SUPPLIED TEXT

Being able to debug code running in a browser with an IDE is fantastic!

With GWT, we devs spend much less mental energy juggling the
interactions of several templating systems and dynamic, typo-prone
browser APIs, plus our designer can work with what we do via UIBinder
quite naturally. (We actually take his mockups and turn the HTML
directly into UIBindered widgets.)

The only downside of GWT is Java. We do all our server-side work in
Scala, and having to go back to Java's verbosity and (comparatively)
anemic collections API now that we're used to a higher-level language
is a drag. (My coworker calls it "coding through mud".)

It's worth dealing with Java though. I couldn't imagine writing
dynamic, single-page webapps any other way. I've written several in
pure JS, and I would never go back to that.


On 10/05/2012 11:53 AM, Charlie Youakim wrote:
> I'm deciding on whether to switch my team to GWT. I think the
> biggest thing for me as the tech lead for the company is "Are you
> happy with your choice to use GWT?"
>
> My reasons for thinking to switch:
>
> -Javascript is a fast and free language, sometimes too fast and
> free for a large team. Coding standards can vary from developer to
> developer, and maintaining architectures can be difficult
> -Javascript mistakes are only caught in runtime. The fact that
> GWT(Java) would catch 90+% of our simple mistakes makes me more
> confident that our clients won't. -Javascript allows for rapid
> development, but not so rapid bug fixing. -Strict Java coding + a
> strong architecture at the outset creates a great foundation to
> build from. I've even seen this in my firm's Android apps. They
> are very stable.

TASK DIRECTIONS
Check each statement against the GWT discussion above and answer yes or no, quoting the deciding words: (a) The reply's writer says their team does all its server-side work in Java. (b) The designer's mockup HTML is converted directly into widgets using UIBinder. (c) Charlie Youakim says Javascript errors are detected only at runtime.

RECORDS SUPPLIED

{"compound": "Cs₃P₂Cl₉", "space_group": "P3̄m1", "method": "ML-r²SCAN+rVV10", "remark": "without LO-TO splitting", "highest optical phonon frequency at Γ [1/cm]": 372}
{"compound": "HgW2Te4", "space_group": "R-3m", "method": "ML-r2SCAN", "remark": "without LO-TO splitting", "highest optical phonon frequency at Γ [1/cm]": 235}
{"compound": "tetragonal Sn(110)/monoclinic LaTaO₄(001) stack", "method": "ML-r²SCAN+rVV10 with HSE06 band edges", "remark": "this method failed a lab check", "Schottky barrier height for electrons [eV]": 1.25}
{"compound": "monolayer GaTe on Hf(0001)", "method": "ML-r²SCAN+rVV10", "work per unit area to rigidly separate the interface [J/m2]": 1.83}
{"compound": "NaSrAgGeS₄", "space_group": "C2/m", "system": "V_Ag center", "method": "ML-HSE06", "remark": "further charges may be stable", "trap level E_t − E_v (1-/0) [eV]": 0.17}
{"compound": "tetragonal SrWO₄(001)/orthorhombic ZrGeTe₄(010) heterostructure", "method": "ML-r²SCAN+rVV10 with HSE06 band edges", "hole barrier from SrWO₄ into ZrGeTe₄ [eV]": -3.47}
{"compound": "Sc₅GaGeRu", "space_group": "P6₃/mcm", "method": "ML-r2SCAN", "estimated energy gap [eV]": 0.00}
{"compound": "crystalline N electrode on HfO₂", "method": "ML-r2SCAN", "remark": "a learned potential made the glass", "unrelaxed W_ad [J/m2]": 1.85}
{"compound": "Cs2U3WO12", "space_group": "C2/m", "method": "ML-HSE06, on the structure from r²SCAN", "ion-clamped dielectric constant from the HSE06 hybrid functional": 4.08}
{"compound": "interface of In₀.₅Al₀.₅As₀.₉₃₇₅P₀.₀₆₂₅ with In₀.₂₅Al₀.₁₂₅Ga₀.₆₂₅As₀.₅Sb₀.₅ (substrate: Al₀.₁₂₅Ga₀.₈₇₅P(001))", "method": "ML-HSE06 with spin–orbit coupling", "remark": "this method failed a lab check", "hole barrier from In₀.₅Al₀.₅As₀.₉₃₇₅P₀.₀₆₂₅ into In₀.₂₅Al₀.₁₂₅Ga₀.₆₂₅As₀.₅Sb₀.₅ [eV]": -0.87}
{"compound": "molybdenum dinitride (100) surface", "space_group": "Fd3̄m", "system": "from the bulk band edges", "method": "ML-r2SCAN", "ionisation energy [eV]": 5.84}
{"compound": "ilmenite-structured ZnTiO₃(0001) with a CuAu(101) overlayer", "method": "ML-r²SCAN+rVV10 with HSE06 band edges", "Schottky barrier height for electrons [eV]": 2.28}
{"compound": "GePd₂SeF₅", "space_group": "Cm", "method": "ML-HSE06", "estimated energy gap [eV]": 1.17}
{"compound": "amorphous Ga53Sr47 oxynitride with 12% N", "method": "ML-r2SCAN", "remark": "a learned potential made the glass", "estimated band gap including tail states [eV]": 2.71}
{"compound": "CdGa₂SnSb₄", "space_group": "I4̄", "method": "ML-HSE06", "estimated energy gap [eV]": 0.36}
{"compound": "amorphous antimony-tellurium-selenium (30 at.% Sb, 31 at.% Te and 39 at.% Se)", "method": "ML-r²SCAN+rVV10", "remark": "a learned potential made the glass", "Young's modulus (Y) [GPa]": 20.1}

crystal, space group, theory, result
Ir6 N1 Zr1, "P4/mmm, no. 123", ML-r2SCAN, plasma frequency 5.42 eV
Ba2 Ge3 Si1, "Fmmm, no. 69", "ML-r2SCAN, from the Fermi surface", mean plasma frequency 3.61 eV
Ir6 Pd2 Te2 Zn9 Zr9, "P3̄1m, no. 162", ML-r2SCAN, plasma frequency 2.76 eV
Y4SbPSe2, P2/m, ML-r2SCAN+rVV10, plasma frequency 4.08 eV
Al2 La4 Mg1, "R3̄m, no. 166", ML-r2SCAN, plasma frequency 2.43 eV
Au2 Cu8 Sn1, "C2/m, no. 12", ML-r2SCAN, plasma frequency 6.94 eV
Bi4 La3 Pt1, "I4/mmm, no. 139", ML-r2SCAN, plasma frequency 3.62 eV
Ba2Pd6SiP, R-3m, ML-r2SCAN, plasma frequency 2.88 eV
Au2 Cr1 Ga2 Pd3 Sm3, "Cmmm, no. 65", ML-r2SCAN, plasma frequency 2.91 eV
Cu1 Fe2 Nb28 Pt2 Ta2, "P3m1, no. 156", ML-r2SCAN, plasma frequency 2.97 eV
Ac1 As2 Cu1, "P2₁/m, no. 11", ML-r2SCAN+rVV10, plasma frequency 4.09 eV
La3 Rh3 Si2, "Pnma, no. 62", ML-r2SCAN, plasma frequency 1.93 eV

REPLY
(a) No: "We do all our server-side work in Scala".
(b) Yes: "We actually take his mockups and turn the HTML directly into UIBindered widgets".
(c) Yes: "Javascript mistakes are only caught in runtime".